*** Opening of Passage for review ***
Case Law Details

Case Name : Commissioner of Income Tax (Central) Vs Sairang Developers and Promoters Pvt. Ltd. (Bombay High Court)
Appeal Number : Income Tax Appeal no.2603 of 2011
Date of Judgement/Order : 28/04/2014
Related Assessment Year :
Courts : All High Courts (3894) Bombay High Court (700)

The tendency not to accept any adverse verdict on facts results in frivolous Appeals being filed in this Court. That causes huge loss to the public ex­chequer and results in wastage of precious judicial time of this Court. All this ought to have been discouraged long time back. The High Court has not adopted a strict approach and that has possibly encouraged the Revenue in filing Appeals to challenge essentially findings of fact and with regard to matters which should stand concluded at the level of the authorities. The officials should realize that the authorities like Commissioner of Income Tax (Appeals) and the ITAT are envisaged as appellate and possibly final fact finding authorities and atleast the Tribunal is last in that hierarchy. The fact finding therefore if demonstrably perverse or palpably erroneous and as would amount to unsettling the settled position in law alone should be questioned by filing Appeals to this Court. However, a routine exercise and by people who do not wish to take any responsibility, results in number of Appeals being filed and pending. This benefits no one and rather defeats larger public interest. The Revenue collection and equally the participation of the assessee in the exercise undertaken by the authorities to assess their income, therefore is affected adversely. None takes a position or decision because of pendency of matters and for a long time. In these circumstances, while dismissing this Appeal, we impose costs quantified at Rs.50,000/­. The costs be paid to the assessee within four weeks from today. We atleast now expect the authorities to take cognizance and initiate proceedings for recovery of this amount personally from such of the Officers who do not take decisions or postpone them unendlessly.

HIGH COURT OF JUDICATURE AT BOMBAY

ORDINARY ORIGINAL CIVIL JURISDICTION

INCOME TAX APPEAL NO.2603 OF 2011

Commissioner of Income Tax (Central)

Vs.

Sairang Developers and Promoters Pvt. Ltd.

Mr.N.N. Singh for the Appellant.

CORAM : S.C.DHARMADHIKARI & G.S.KULKARNI, JJ.

DATED : 28th April, 2014.

P.C. :

1 This Appeal challenges the order passed by the Income Tax Appellate Tribunal. The block assessment period from 1997­98 to 2002­ 03 was under consideration. The Appeal was filed by the Revenue, and the Income Tax Appellate Tribunal was requested to quash and set aside the order passed by the Commissioner of Income Tax – I (Appeals) Pune dated 2nd January 2004/23rd February 2004.
*** Close of Passage for review ***
Activity: According to the case law details on the Sairang Developers income tax appeal, within what period must the costs be paid to the assessee?
*** Opening of Listed entries ***
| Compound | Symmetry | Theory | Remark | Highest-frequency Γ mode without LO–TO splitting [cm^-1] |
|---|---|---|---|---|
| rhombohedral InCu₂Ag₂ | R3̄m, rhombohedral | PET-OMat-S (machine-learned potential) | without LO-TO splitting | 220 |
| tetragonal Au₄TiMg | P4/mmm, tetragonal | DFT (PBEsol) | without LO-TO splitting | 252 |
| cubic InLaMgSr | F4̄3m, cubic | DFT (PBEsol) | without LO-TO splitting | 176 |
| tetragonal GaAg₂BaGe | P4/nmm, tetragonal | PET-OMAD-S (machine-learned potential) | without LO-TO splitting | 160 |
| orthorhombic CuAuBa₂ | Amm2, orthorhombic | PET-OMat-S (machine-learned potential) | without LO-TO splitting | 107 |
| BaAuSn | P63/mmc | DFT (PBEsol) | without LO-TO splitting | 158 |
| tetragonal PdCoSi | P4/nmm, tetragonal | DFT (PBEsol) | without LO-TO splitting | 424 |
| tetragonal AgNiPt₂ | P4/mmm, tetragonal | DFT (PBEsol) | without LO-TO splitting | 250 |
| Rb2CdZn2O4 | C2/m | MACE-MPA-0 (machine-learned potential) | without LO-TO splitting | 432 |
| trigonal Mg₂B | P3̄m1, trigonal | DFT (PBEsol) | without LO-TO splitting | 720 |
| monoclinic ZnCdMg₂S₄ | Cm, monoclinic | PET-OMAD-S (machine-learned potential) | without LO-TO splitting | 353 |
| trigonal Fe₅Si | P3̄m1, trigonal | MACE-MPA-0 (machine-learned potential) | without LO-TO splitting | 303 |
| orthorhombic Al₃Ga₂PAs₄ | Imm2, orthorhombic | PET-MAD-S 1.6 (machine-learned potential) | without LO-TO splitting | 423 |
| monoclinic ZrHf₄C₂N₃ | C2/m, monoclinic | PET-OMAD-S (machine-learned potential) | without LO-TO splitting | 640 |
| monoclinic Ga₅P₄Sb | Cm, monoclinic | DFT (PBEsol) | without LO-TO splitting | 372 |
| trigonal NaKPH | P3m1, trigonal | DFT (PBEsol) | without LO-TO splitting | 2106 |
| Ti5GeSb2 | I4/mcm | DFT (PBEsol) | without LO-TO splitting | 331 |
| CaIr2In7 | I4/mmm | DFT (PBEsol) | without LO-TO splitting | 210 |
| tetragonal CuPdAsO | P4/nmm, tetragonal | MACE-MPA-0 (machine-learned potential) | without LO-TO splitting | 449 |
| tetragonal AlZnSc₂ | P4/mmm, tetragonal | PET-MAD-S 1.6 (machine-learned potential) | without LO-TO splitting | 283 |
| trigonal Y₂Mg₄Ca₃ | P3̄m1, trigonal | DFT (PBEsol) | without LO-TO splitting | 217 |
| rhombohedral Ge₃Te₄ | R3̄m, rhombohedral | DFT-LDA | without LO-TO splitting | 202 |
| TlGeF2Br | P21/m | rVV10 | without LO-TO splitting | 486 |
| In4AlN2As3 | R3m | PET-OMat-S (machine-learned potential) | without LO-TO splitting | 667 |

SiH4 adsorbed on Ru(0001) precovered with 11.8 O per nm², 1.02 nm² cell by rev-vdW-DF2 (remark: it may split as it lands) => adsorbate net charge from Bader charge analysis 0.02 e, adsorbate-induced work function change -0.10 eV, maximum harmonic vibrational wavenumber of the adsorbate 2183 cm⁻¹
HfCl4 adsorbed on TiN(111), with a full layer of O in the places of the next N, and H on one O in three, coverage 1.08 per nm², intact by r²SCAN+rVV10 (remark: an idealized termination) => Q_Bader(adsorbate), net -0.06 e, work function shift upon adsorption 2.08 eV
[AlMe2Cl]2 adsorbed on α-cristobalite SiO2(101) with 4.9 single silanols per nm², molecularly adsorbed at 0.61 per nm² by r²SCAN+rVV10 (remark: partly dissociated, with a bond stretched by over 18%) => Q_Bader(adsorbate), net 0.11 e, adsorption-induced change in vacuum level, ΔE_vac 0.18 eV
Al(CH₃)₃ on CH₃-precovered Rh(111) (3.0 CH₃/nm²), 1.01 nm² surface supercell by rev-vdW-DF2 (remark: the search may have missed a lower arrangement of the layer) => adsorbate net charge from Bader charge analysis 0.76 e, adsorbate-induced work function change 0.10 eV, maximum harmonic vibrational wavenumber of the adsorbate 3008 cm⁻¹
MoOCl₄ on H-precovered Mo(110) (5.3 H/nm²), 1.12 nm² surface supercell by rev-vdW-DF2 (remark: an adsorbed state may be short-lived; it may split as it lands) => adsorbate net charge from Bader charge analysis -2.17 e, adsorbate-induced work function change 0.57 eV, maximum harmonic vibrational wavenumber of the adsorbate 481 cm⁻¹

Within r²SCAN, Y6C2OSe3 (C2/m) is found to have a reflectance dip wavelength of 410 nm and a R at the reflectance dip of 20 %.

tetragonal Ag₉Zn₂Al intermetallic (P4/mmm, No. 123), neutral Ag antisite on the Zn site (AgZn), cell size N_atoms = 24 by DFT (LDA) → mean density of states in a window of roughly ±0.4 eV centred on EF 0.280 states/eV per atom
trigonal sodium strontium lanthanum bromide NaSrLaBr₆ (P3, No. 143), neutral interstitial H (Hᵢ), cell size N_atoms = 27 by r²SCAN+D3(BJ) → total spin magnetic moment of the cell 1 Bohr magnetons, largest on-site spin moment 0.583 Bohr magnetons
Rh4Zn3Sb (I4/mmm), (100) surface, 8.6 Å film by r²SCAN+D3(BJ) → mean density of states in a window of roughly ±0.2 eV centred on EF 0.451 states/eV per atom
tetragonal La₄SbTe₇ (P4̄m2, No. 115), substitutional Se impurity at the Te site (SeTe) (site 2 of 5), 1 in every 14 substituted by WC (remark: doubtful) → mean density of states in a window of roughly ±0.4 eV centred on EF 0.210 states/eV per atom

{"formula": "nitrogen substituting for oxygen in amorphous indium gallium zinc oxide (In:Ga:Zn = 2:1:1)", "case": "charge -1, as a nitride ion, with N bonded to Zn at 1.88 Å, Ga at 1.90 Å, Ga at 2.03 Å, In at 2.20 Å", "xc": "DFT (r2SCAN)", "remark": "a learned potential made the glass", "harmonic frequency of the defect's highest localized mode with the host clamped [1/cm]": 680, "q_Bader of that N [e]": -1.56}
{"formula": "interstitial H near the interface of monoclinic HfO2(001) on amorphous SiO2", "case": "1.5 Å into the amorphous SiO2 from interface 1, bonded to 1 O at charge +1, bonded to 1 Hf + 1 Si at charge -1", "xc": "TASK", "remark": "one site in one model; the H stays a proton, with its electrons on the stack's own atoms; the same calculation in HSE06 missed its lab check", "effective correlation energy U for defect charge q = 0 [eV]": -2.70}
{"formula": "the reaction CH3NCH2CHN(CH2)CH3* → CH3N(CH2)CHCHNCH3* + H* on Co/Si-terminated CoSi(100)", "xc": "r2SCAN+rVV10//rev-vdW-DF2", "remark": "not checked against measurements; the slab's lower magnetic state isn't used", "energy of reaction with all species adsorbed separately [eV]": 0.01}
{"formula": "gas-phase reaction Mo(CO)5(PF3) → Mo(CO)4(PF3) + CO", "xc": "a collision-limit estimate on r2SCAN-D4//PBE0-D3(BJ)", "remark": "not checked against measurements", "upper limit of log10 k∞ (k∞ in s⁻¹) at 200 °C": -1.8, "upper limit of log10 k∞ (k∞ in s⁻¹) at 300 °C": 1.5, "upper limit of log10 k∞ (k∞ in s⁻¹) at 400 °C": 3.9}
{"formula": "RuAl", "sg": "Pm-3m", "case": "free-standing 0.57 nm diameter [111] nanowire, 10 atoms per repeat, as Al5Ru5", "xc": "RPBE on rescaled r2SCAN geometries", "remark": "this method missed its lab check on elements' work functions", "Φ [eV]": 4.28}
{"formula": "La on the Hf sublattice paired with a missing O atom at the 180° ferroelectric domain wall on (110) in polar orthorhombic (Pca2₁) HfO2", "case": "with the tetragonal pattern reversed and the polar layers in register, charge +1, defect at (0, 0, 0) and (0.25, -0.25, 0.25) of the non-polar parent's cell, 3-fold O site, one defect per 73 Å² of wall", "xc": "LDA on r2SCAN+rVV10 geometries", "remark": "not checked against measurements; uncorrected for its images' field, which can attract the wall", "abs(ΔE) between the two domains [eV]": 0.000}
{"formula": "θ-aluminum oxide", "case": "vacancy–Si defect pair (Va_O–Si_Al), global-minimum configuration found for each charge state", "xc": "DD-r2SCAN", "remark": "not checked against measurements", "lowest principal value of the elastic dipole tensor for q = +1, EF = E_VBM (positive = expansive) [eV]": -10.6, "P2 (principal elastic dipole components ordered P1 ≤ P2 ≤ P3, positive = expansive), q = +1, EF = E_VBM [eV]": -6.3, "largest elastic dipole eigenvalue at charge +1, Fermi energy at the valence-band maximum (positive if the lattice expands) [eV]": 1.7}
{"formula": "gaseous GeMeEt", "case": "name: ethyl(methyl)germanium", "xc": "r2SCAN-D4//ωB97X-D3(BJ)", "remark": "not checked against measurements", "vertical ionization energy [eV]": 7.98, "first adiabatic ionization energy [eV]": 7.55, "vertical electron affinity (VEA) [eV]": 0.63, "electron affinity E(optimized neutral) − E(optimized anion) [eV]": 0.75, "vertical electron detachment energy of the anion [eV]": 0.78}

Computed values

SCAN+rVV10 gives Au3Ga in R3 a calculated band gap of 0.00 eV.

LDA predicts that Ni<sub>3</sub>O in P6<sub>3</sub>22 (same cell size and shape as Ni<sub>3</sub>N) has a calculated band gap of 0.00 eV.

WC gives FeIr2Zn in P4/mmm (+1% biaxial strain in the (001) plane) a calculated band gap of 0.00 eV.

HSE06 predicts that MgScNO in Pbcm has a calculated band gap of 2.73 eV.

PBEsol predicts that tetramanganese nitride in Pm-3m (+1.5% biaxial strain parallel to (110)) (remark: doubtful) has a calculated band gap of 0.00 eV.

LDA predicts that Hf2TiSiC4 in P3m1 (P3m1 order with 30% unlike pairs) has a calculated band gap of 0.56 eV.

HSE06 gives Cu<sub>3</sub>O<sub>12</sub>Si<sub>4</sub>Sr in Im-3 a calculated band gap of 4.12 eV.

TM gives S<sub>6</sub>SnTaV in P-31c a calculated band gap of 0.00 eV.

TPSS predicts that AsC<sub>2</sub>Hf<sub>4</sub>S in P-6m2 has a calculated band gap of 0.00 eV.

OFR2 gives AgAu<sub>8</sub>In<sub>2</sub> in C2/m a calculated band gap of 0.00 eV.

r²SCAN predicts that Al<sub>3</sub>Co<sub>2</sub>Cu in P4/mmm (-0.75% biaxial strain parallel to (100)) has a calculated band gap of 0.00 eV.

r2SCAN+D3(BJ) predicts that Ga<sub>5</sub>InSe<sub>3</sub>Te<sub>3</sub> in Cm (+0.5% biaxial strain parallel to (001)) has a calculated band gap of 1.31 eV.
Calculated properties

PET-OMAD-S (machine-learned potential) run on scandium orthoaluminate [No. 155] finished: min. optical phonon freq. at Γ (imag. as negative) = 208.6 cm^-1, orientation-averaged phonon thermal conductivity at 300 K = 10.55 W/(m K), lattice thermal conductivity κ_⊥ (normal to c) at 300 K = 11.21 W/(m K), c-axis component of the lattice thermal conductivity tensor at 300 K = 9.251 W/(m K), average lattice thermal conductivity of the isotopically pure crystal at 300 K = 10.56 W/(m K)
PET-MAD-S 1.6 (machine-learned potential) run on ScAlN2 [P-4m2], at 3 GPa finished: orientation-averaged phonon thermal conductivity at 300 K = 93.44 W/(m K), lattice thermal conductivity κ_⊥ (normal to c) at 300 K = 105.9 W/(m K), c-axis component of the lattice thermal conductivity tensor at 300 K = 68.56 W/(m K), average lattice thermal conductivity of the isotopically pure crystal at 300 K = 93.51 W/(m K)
*** Close of Listed entries ***
Task answer: Within four weeks from the date of the order, 28 April 2014.